- **Activity**
Give every line from the entries that contains "adsorption".

● ● ● ● ● ● ●

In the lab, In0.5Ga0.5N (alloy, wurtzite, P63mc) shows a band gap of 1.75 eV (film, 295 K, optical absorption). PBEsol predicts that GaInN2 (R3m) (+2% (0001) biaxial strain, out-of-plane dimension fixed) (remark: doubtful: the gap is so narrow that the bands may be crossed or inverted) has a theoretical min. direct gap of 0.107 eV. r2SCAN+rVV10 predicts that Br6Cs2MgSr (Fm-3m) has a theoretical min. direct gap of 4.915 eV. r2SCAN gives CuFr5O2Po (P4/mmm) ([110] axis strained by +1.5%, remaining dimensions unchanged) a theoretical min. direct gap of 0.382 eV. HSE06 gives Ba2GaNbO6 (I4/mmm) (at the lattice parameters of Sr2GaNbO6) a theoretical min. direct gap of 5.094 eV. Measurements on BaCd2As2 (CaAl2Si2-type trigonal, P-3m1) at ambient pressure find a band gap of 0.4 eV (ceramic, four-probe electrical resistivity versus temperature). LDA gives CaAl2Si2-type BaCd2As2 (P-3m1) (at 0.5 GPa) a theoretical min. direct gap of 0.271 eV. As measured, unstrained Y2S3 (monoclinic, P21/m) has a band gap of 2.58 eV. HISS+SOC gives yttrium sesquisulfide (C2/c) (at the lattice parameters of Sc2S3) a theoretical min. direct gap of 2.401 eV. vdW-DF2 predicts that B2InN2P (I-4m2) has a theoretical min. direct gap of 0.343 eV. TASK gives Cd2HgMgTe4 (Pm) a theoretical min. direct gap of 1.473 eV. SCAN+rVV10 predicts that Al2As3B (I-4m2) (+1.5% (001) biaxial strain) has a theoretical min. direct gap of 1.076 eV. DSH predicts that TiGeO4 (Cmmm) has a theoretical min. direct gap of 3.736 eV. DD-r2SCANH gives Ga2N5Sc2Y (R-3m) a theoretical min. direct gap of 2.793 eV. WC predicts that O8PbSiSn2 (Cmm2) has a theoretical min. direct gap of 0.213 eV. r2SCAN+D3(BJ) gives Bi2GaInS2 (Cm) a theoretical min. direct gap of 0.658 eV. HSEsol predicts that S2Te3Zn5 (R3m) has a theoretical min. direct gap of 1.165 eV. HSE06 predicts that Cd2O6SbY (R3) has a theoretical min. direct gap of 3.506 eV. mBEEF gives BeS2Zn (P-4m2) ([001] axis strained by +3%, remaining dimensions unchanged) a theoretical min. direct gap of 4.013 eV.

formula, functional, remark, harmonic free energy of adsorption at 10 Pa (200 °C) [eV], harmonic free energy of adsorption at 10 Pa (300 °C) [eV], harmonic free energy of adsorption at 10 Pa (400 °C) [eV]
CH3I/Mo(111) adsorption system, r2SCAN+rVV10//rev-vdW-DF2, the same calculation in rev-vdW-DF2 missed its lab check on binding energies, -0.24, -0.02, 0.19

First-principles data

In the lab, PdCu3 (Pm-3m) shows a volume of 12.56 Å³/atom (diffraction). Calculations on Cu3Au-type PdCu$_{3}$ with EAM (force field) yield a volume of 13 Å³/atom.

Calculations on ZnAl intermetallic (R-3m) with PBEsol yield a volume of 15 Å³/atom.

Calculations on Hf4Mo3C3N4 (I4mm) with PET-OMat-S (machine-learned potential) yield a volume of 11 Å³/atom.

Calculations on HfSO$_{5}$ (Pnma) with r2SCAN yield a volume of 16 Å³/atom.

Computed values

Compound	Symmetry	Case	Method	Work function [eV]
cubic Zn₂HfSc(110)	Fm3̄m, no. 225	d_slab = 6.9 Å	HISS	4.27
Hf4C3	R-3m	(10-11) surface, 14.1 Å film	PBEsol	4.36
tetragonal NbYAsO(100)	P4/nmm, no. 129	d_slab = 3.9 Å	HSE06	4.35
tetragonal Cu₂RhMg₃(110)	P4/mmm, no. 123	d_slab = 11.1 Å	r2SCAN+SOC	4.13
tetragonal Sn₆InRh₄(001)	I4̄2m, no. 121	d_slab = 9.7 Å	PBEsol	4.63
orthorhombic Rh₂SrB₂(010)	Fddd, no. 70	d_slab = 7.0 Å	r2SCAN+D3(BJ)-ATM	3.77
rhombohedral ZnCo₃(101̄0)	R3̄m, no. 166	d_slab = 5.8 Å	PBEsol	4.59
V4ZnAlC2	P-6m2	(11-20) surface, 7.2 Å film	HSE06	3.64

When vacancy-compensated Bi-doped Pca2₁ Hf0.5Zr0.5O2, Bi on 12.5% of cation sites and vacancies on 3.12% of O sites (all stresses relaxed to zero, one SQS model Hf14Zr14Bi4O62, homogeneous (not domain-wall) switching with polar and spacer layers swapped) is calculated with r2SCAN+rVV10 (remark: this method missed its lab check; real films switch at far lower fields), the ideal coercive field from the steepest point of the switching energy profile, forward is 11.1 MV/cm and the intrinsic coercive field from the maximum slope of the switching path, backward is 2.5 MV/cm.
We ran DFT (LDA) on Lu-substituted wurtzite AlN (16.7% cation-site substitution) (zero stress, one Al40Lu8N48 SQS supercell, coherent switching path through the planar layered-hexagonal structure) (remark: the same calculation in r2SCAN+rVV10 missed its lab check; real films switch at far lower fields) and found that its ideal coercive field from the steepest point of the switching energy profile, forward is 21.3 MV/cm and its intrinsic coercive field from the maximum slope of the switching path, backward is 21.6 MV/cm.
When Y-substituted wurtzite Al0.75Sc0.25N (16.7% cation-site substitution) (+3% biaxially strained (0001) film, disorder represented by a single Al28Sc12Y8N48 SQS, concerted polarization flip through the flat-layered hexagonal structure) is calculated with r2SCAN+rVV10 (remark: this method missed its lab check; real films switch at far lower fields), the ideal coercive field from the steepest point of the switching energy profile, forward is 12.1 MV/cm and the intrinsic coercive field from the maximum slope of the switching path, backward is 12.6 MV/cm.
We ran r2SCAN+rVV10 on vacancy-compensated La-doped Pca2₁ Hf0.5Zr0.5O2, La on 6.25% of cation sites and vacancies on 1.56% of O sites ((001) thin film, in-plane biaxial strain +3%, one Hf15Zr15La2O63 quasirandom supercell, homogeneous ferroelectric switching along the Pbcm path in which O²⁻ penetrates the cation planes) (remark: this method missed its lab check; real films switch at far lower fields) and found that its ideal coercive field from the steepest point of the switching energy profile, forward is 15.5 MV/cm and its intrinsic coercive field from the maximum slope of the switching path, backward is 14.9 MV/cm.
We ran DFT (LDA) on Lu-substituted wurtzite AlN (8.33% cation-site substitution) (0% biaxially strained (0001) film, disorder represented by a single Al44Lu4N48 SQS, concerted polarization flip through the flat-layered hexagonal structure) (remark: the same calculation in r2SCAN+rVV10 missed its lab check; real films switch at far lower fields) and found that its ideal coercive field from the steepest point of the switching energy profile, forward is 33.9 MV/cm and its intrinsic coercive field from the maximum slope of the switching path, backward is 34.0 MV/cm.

● ● ● ● ● ● ●

- **Expected answer**
formula, functional, remark, harmonic free energy of adsorption at 10 Pa (200 °C) [eV], harmonic free energy of adsorption at 10 Pa (300 °C) [eV], harmonic free energy of adsorption at 10 Pa (400 °C) [eV]
CH3I/Mo(111) adsorption system, r2SCAN+rVV10//rev-vdW-DF2, the same calculation in rev-vdW-DF2 missed its lab check on binding energies, -0.24, -0.02, 0.19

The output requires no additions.